Now that we’ve seen both playability and input-value trajectories, let’s consider how literal a mapping should be.
3. Room-size optical motion capture, playing only the black keys of five stops of a pipe organ. (Although this looks like a connected environment or smart room, it still behaves like a musical instrument.)
Inputs: x-y-z positions of a few dozen markers on the costumes of dancers (see Figure 11-2).
Secondary inputs: average and spread (mean and standard deviation) of x, y, and z individually.
Outputs: pitch average, pitch spread, loudness of each organ stop.
Map average z (height) to overall loudness. Map x to pitch, in both average and spread. Map average y to a crossfade through the organ stops in a fixed sequence. The audience immediately notices that when everyone is near the floor, it gets quiet; many raised arms make it loud. Next, they see that walking from left to right (x) is like moving up the organ’s keyboard. Finally, they notice the upstage to downstage crossfade.

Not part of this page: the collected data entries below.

Relaxed structures: In3AlN3As

In In3AlN3As, every In atom was replaced by Ga or Sb. Each began in the structure of In3AlN3As, and the atoms and the lattice relaxed within its symmetry.

In3AlN3As (Pm), relaxed in PBEsol (our DFT code):
{"group": "Pm", "cell": {"a": 5.587, "b": 3.5, "c": 7.059, "beta": 91.89}, "sites": [["Al", "1a", 0.0067, 0, 0.1606], ["As", "1b", 0.3913, 0.5, 0.6325], ["In", "1a", 0.5011, 0, 0.8903], ["In", "1b", 0.5302, 0.5, 0.2812], ["In", "1b", 0.946, 0.5, 0.7271], ["N", "1a", 0.3513, 0, 0.1617], ["N", "1a", 0.8884, 0, 0.8967], ["N", "1b", 0.905, 0.5, 0.2498]]}

In3AlN3As (Pm), relaxed in SOGGA11 (VASP):
{"group": "Pm", "cell": {"a": 5.518, "b": 3.511, "c": 7.338, "beta": 91.95}, "sites": [["Al", "1a", 0.0001, 0, 0.1514], ["As", "1b", 0.4069, 0.5, 0.6361], ["In", "1a", 0.498, 0, 0.9012], ["In", "1b", 0.5259, 0.5, 0.2825], ["In", "1b", 0.9463, 0.5, 0.734], ["N", "1a", 0.347, 0, 0.1625], ["N", "1a", 0.8934, 0, 0.8972], ["N", "1b", 0.9024, 0.5, 0.235]]}

In3AlN3As (Pm), relaxed in HISS+SOC (our DFT code):
{"group": "Pm", "cell": {"a": 5.518, "b": 3.565, "c": 7.061, "beta": 90.65}, "sites": [["Al", "1a", 0.9995, 0, 0.1595], ["As", "1b", 0.4014, 0.5, 0.6361], ["In", "1a", 0.4999, 0, 0.8831], ["In", "1b", 0.5166, 0.5, 0.2747], ["In", "1b", 0.9742, 0.5, 0.7606], ["N", "1a", 0.3481, 0, 0.1562], ["N", "1a", 0.8872, 0, 0.8954], ["N", "1b", 0.893, 0.5, 0.2344]]}

Ga3AlN3As (Pm), relaxed in PBEsol (our DFT code):
{"group": "Pm", "cell": {"a": 5.482, "b": 3.337, "c": 5.903, "beta": 90.62}, "sites": [["Al", "1a", 0.0159, 0, 0.1675], ["As", "1b", 0.369, 0.5, 0.6551], ["Ga", "1a", 0.5272, 0, 0.8791], ["Ga", "1b", 0.5256, 0.5, 0.2918], ["Ga", "1b", 0.9399, 0.5, 0.6687], ["N", "1a", 0.374, 0, 0.1698], ["N", "1a", 0.8801, 0, 0.8564], ["N", "1b", 0.8883, 0.5, 0.3115]]}

Ga3AlN3As (Pm), relaxed in SOGGA11 (VASP):
{"group": "Pm", "cell": {"a": 5.485, "b": 3.329, "c": 5.933, "beta": 90.78}, "sites": [["Al", "1a", 0.0161, 0, 0.1683], ["As", "1b", 0.3691, 0.5, 0.6525], ["Ga", "1a", 0.5281, 0, 0.8816], ["Ga", "1b", 0.5265, 0.5, 0.2885], ["Ga", "1b", 0.9369, 0.5, 0.6689], ["N", "1a", 0.3728, 0, 0.1691], ["N", "1a", 0.8813, 0, 0.8593], ["N", "1b", 0.8893, 0.5, 0.3118]]}

Ga3AlN3As (Pm), relaxed in HSE06 (our DFT code):
{"group": "Pm", "cell": {"a": 5.472, "b": 3.354, "c": 5.889, "beta": 90.59}, "sites": [["Al", "1a", 0.0156, 0, 0.1668], ["As", "1b", 0.3707, 0.5, 0.6571], ["Ga", "1a", 0.5263, 0, 0.8779], ["Ga", "1b", 0.5235, 0.5, 0.2924], ["Ga", "1b", 0.9424, 0.5, 0.6692], ["N", "1a", 0.3742, 0, 0.1696], ["N", "1a", 0.8798, 0, 0.8555], ["N", "1b", 0.8876, 0.5, 0.3115]]}

Ga3AlN3As (Pm), relaxed in HISS+SOC (our DFT code):
{"group": "Pm", "cell": {"a": 5.445, "b": 3.333, "c": 5.845, "beta": 90.58}, "sites": [["Al", "1a", 0.0155, 0, 0.1667], ["As", "1b", 0.3705, 0.5, 0.6578], ["Ga", "1a", 0.5265, 0, 0.8772], ["Ga", "1b", 0.5228, 0.5, 0.2934], ["Ga", "1b", 0.944, 0.5, 0.6688], ["N", "1a", 0.3754, 0, 0.1693], ["N", "1a", 0.879, 0, 0.8542], ["N", "1b", 0.8863, 0.5, 0.3127]]}

Sb3AlN3As (Pm), unstable to distortion according to a learned potential, relaxed in r2SCAN (our DFT code):
{"group": "Pm", "cell": {"a": 5.557, "b": 3.178, "c": 8.823, "beta": 102.16}, "sites": [["Al", "1a", 0.8787, 0, 0.8533], ["As", "1b", 0.7788, 0.5, 0.3912], ["N", "1a", 0.1973, 0, 0.808], ["N", "1a", 0.9376, 0, 0.0821], ["N", "1b", 0.6994, 0.5, 0.8133], ["Sb", "1a", 0.5724, 0, 0.1258], ["Sb", "1b", 0.1222, 0.5, 0.2261], ["Sb", "1b", 0.3336, 0.5, 0.7004]]}

Sb3AlN3As (Pm), unstable to distortion according to a learned potential, relaxed in HSE06 (our DFT code):
{"group": "Pm", "cell": {"a": 5.529, "b": 3.146, "c": 8.98, "beta": 103.3}, "sites": [["Al", "1a", 0.8764, 0, 0.8554], ["As", "1b", 0.791, 0.5, 0.3879], ["N", "1a", 0.1962, 0, 0.8127], ["N", "1a", 0.9382, 0, 0.0826], ["N", "1b", 0.6944, 0.5, 0.8144], ["Sb", "1a", 0.5712, 0, 0.1181], ["Sb", "1b", 0.1267, 0.5, 0.2245], ["Sb", "1b", 0.3258, 0.5, 0.7045]]}

Sb3AlN3As (Pm), unstable to distortion according to a learned potential, relaxed in HISS+SOC (our DFT code):
{"group": "Pm", "cell": {"a": 5.52, "b": 3.13, "c": 8.833, "beta": 102.1}, "sites": [["Al", "1a", 0.878, 0, 0.8533], ["As", "1b", 0.7848, 0.5, 0.3907], ["N", "1a", 0.1957, 0, 0.8072], ["N", "1a", 0.9375, 0, 0.0842], ["N", "1b", 0.6956, 0.5, 0.815], ["Sb", "1a", 0.5745, 0, 0.1226], ["Sb", "1b", 0.1208, 0.5, 0.2241], ["Sb", "1b", 0.3332, 0.5, 0.7028]]}

Ga3AlN3As (Pm), held on the lattice of In3AlN3As, relaxed in PBEsol (our DFT code):
{"group": "Pm", "cell": {"a": 5.587, "b": 3.5, "c": 7.059, "beta": 91.89}, "sites": [["Al", "1a", 0.0002, 0, 0.1562], ["As", "1b", 0.3769, 0.5, 0.6635], ["Ga", "1a", 0.51, 0, 0.8832], ["Ga", "1b", 0.5335, 0.5, 0.2357], ["Ga", "1b", 0.9844, 0.5, 0.8018], ["N", "1a", 0.3691, 0, 0.1497], ["N", "1a", 0.8707, 0, 0.8887], ["N", "1b", 0.8753, 0.5, 0.2212]]}

Ga3AlN3As (Pm), held on the lattice of In3AlN3As, relaxed in SOGGA11 (VASP):
{"group": "Pm", "cell": {"a": 5.518, "b": 3.51, "c": 7.338, "beta": 91.99}, "sites": [["Al", "1a", 0.0053, 0, 0.1459], ["As", "1b", 0.3646, 0.5, 0.6847], ["Ga", "1a", 0.5008, 0, 0.8858], ["Ga", "1b", 0.5451, 0.5, 0.1996], ["Ga", "1b", 0.9774, 0.5, 0.8262], ["N", "1a", 0.3738, 0, 0.1489], ["N", "1a", 0.8634, 0, 0.8967], ["N", "1b", 0.8897, 0.5, 0.2122]]}

Ga3AlN3As (Pm), held on the lattice of In3AlN3As, relaxed in r2SCAN (our DFT code):
{"group": "Pm", "cell": {"a": 5.574, "b": 3.52, "c": 7.141, "beta": 91.39}, "sites": [["Al", "1a", 0.9988, 0, 0.1547], ["As", "1b", 0.3778, 0.5, 0.6707], ["Ga", "1a", 0.51, 0, 0.8814], ["Ga", "1b", 0.5329, 0.5, 0.2292], ["Ga", "1b", 0.9857, 0.5, 0.8067], ["N", "1a", 0.3686, 0, 0.1482], ["N", "1a", 0.8713, 0, 0.8912], ["N", "1b", 0.8749, 0.5, 0.2179]]}

Ga3AlN3As (Pm), held on the lattice of In3AlN3As, relaxed in HSE06 (our DFT code):
{"group": "Pm", "cell": {"a": 5.546, "b": 3.572, "c": 7.142, "beta": 90.79}, "sites": [["Al", "1a", 0.998, 0, 0.1526], ["As", "1b", 0.3797, 0.5, 0.6757], ["Ga", "1a", 0.51, 0, 0.8801], ["Ga", "1b", 0.5313, 0.5, 0.2235], ["Ga", "1b", 0.9859, 0.5, 0.8147], ["N", "1a", 0.3686, 0, 0.1488], ["N", "1a", 0.8718, 0, 0.8921], ["N", "1b", 0.8747, 0.5, 0.2125]]}

Ga3AlN3As (Pm), held on the lattice of In3AlN3As, relaxed in HISS+SOC (our DFT code):
{"group": "Pm", "cell": {"a": 5.52, "b": 3.564, "c": 7.056, "beta": 90.65}, "sites": [["Al", "1a", 0.9976, 0, 0.1537], ["As", "1b", 0.3798, 0.5, 0.6756], ["Ga", "1a", 0.5115, 0, 0.8792], ["Ga", "1b", 0.5302, 0.5, 0.2265], ["Ga", "1b", 0.9854, 0.5, 0.8134], ["N", "1a", 0.3703, 0, 0.149], ["N", "1a", 0.8724, 0, 0.8901], ["N", "1b", 0.8729, 0.5, 0.2126]]}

Within the danceable x-y-z volume, define five subvolumes, possibly overlapping. Map the number of markers in each zone to the loudness of the corresponding organ stop. Map x to pitch as before.

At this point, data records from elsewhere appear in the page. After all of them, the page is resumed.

Relaxed point defects in KSn2Ge3 (C2/m)

Each is one defect in a periodic cell, named by the atoms that it adds and removes. Nearby atoms may have rearranged, and its site needn't be the most stable one. Unless it was free, the lattice is the bulk crystal's, which may come from another functional.

P in place of one K atom (Ge24K7PSn16), relaxed in r2SCAN:
48
Lattice="0 -9.6285 0 -11.495 0 0.0632 -8.7313 0 -11.6408" pbc="T T T"
Ge -17.394 -7.205 -11.095
Ge -11.676 -4.818 -11.08
Ge -17.394 -2.421 -11.094
Ge -11.664 -9.625 -11.049
Sn -9.031 -9.625 -10.336
Sn -14.868 -7.238 -10.17
Sn -9.138 -4.816 -10.173
Sn -14.872 -2.386 -10.152
Ge -7.927 -7.201 -9.71
Ge -7.937 -2.424 -9.726
Ge -13.713 -9.623 -9.569
Ge -13.698 -4.815 -9.577
P -17.469 -0.022 -8.357
K -11.096 -7.25 -8.251
K -17.015 -4.822 -8.292
K -11.128 -2.353 -8.285
Ge -7.182 -7.882 -7.484
Ge -7.247 -1.781 -7.47
Ge -13.588 -9.625 -7.077
Ge -13.477 -4.813 -7.085
Sn -8.711 -4.593 -6.398
Sn -8.769 -9.617 -6.161
Sn -14.472 -7.208 -6.193
Sn -14.474 -2.418 -6.202
Sn -5.715 -2.457 -5.367
Sn -5.714 -7.196 -5.344
Sn -11.383 -4.813 -5.288
Sn -11.525 -0.013 -5.245
Ge -6.792 -4.815 -4.499
Ge -12.441 -7.191 -4.392
Ge -12.453 -2.454 -4.387
Ge -6.642 -0.022 -4.423
K -9.057 -7.193 -3.259
K -3.318 -4.818 -3.245
K -9.06 -2.415 -3.217
K -3.292 -0.005 -3.234
Ge -6.57 -4.812 -1.995
Ge -12.33 -7.213 -1.907
Ge -12.329 -2.42 -1.902
Ge -6.55 -0.006 -1.941
Sn -11.137 0.001 -1.4
Sn -5.425 -7.227 -1.3
Sn -5.422 -2.403 -1.281
Sn -11.206 -4.819 -1.238
Ge -8.583 -9.626 -0.473
Ge -2.854 -7.233 -0.471
Ge -8.595 -4.816 -0.516
Ge -2.848 -2.397 -0.46

P in place of one Sn atom (Ge24K8PSn15), relaxed in r2SCAN:
48
Lattice="0 -9.6285 0 -11.495 0 0.0632 -8.7313 0 -11.6408" pbc="T T T"
Ge -17.388 -7.274 -11.085
Ge -11.603 -4.814 -11.081
Ge -17.388 -2.354 -11.085
Ge -11.451 0 -11.131
P -9.058 0 -10.309
Sn -14.79 -7.24 -10.199
Sn -14.79 -2.389 -10.199
Sn -9.054 -4.814 -10.117
Ge -8.032 -7.378 -9.772
Ge -8.032 -2.25 -9.772
Ge -13.643 -4.814 -9.585
Ge -13.543 0 -9.606
K -11.175 -7.252 -8.364
K -16.943 -4.814 -8.362
K -11.175 -2.377 -8.364
K -16.911 0 -8.356
Ge -7.818 -7.298 -7.252
Ge -7.818 -2.33 -7.252
Ge -13.521 -4.814 -7.078
Ge -13.525 0 -7.099
Sn -8.755 -4.814 -6.432
Sn -14.483 -7.222 -6.22
Sn -14.483 -2.407 -6.22
Sn -8.741 0 -6.203
Sn -5.774 -7.233 -5.408
Sn -5.774 -2.395 -5.408
Sn -11.458 -4.814 -5.291
Sn -11.499 0 -5.295
Ge -6.722 -4.814 -4.542
Ge -12.428 -7.226 -4.395
Ge -12.428 -2.403 -4.395
Ge -6.678 0 -4.448
K -3.31 -4.814 -3.251
K -9.058 -7.194 -3.209
K -9.058 -2.434 -3.209
K -3.291 0 -3.231
Ge -6.584 -4.814 -2.017
Ge -6.567 0 -1.957
Ge -12.316 -7.194 -1.891
Ge -12.316 -2.434 -1.891
Sn -5.412 -7.219 -1.336
Sn -5.412 -2.41 -1.336
Sn -11.169 -4.814 -1.214
Sn -11.237 0 -1.156
Ge -2.83 -7.19 -0.456
Ge -2.83 -2.439 -0.456
Ge -8.588 0 -0.479
Ge -8.572 -4.814 -0.446

P in place of one Ge atom (Ge23K8PSn16), relaxed in r2SCAN:
48
Lattice="0 -9.6285 0 -11.495 0 0.0632 -8.7313 0 -11.6408" pbc="T T T"
Ge -11.635 -4.818 -11.157
Ge -11.617 -9.613 -11.096
Ge -17.395 -7.213 -11.095
Ge -17.367 -2.411 -11.063
Sn -9.062 -4.812 -10.293
Sn -9.051 -9.626 -10.209
Sn -14.818 -7.205 -10.224
Sn -14.82 -2.407 -10.081
Ge -13.636 -9.587 -9.552
Ge -7.902 -7.199 -9.63
Ge -13.624 -4.837 -9.608
Ge -7.906 -2.426 -9.641
K -11.146 -7.208 -8.355
K -11.161 -2.416 -8.365
K -16.93 -9.611 -8.316
K -16.92 -4.83 -8.305
P -13.463 -9.551 -7.149
Ge -7.775 -7.204 -7.124
Ge -13.508 -4.864 -7.125
Ge -7.778 -2.426 -7.144
Sn -14.462 -2.384 -6.452
Sn -14.443 -7.246 -6.28
Sn -8.773 -0.004 -6.333
Sn -8.705 -4.811 -6.219
Sn -5.705 -2.378 -5.374
Sn -5.725 -7.256 -5.309
Sn -11.488 -4.81 -5.315
Sn -11.526 0 -5.303
Ge -12.508 -2.409 -4.49
Ge -6.746 -0.026 -4.471
Ge -12.447 -7.213 -4.416
Ge -6.632 -4.791 -4.449
K -9.029 -7.209 -3.203
K -3.31 -4.795 -3.245
K -9.05 -2.418 -3.217
K -3.328 -0.014 -3.25
Ge -12.338 -2.389 -1.975
Ge -6.589 -0.017 -1.966
Ge -12.314 -7.233 -1.924
Ge -6.546 -4.792 -1.94
Sn -5.411 -7.235 -1.362
Sn -11.159 -4.804 -1.364
Sn -11.169 -0.006 -1.294
Sn -5.426 -2.388 -1.242
Ge -2.838 -7.23 -0.483
Ge -8.584 -4.799 -0.457
Ge -2.825 -2.389 -0.47
Ge -8.59 -0.01 -0.438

Map spread of y to organ-stop crossfade. Map average x to spread of pitch, and spread of x to average pitch. Map z to loudness as before. (Ignore average y, to use as pure dance with no musical consequences.) Now the audience still detects a strong cause-and-effect, still feels that the dancers directly affect the music. But the audience isn’t quite sure how. Not many could verbalize what happens on stage: low pitches when everyone’s tightly clumped left-right, high when they’re spread out; different stops depending on upstage-downstage clumping; single pitches at stage left, broad clusters at stage right.
Figure 11-2. Motion-tracked retroreflective balls, worn by a few dancers or many dancers, can be the input gestures for a musical instrument (top: University of Illinois dance faculty Kirstie Simson and Philip Johnston experimenting in the laboratory; bottom: students improvising during a public performance)
In an evening’s performance of several dances, a simple mapping such as crossfade works well early in the program, to ensure that everyone in the audience comprehends that the dancers directly control the music. But mickey-mousing won’t stay captivating all night, so it’s good to finish with less literal mappings. Such a development of mappings, a progression from what is instantly comprehensible to what can be savored longer, also applies outside music and dance. Right after a hard day’s work a pilsner quickly slakes your thirst, but later in the evening it’s nicer to tarry over an aged port. The holy grail of an intuitive interface is better for a 20-second experience (reclining the driver’s seat) than for a 20-hour one (repainting the car). The nonintuitive stick shift may soon be preferred more by videogamers than by commuters. When designing an experience for a specialist, be they seasoned concertgoer, gourmet, car restorer, or videogamer, the experience’s very duration justifies some up-front training cost, that is, conscious reasoning (the antonym of intuition).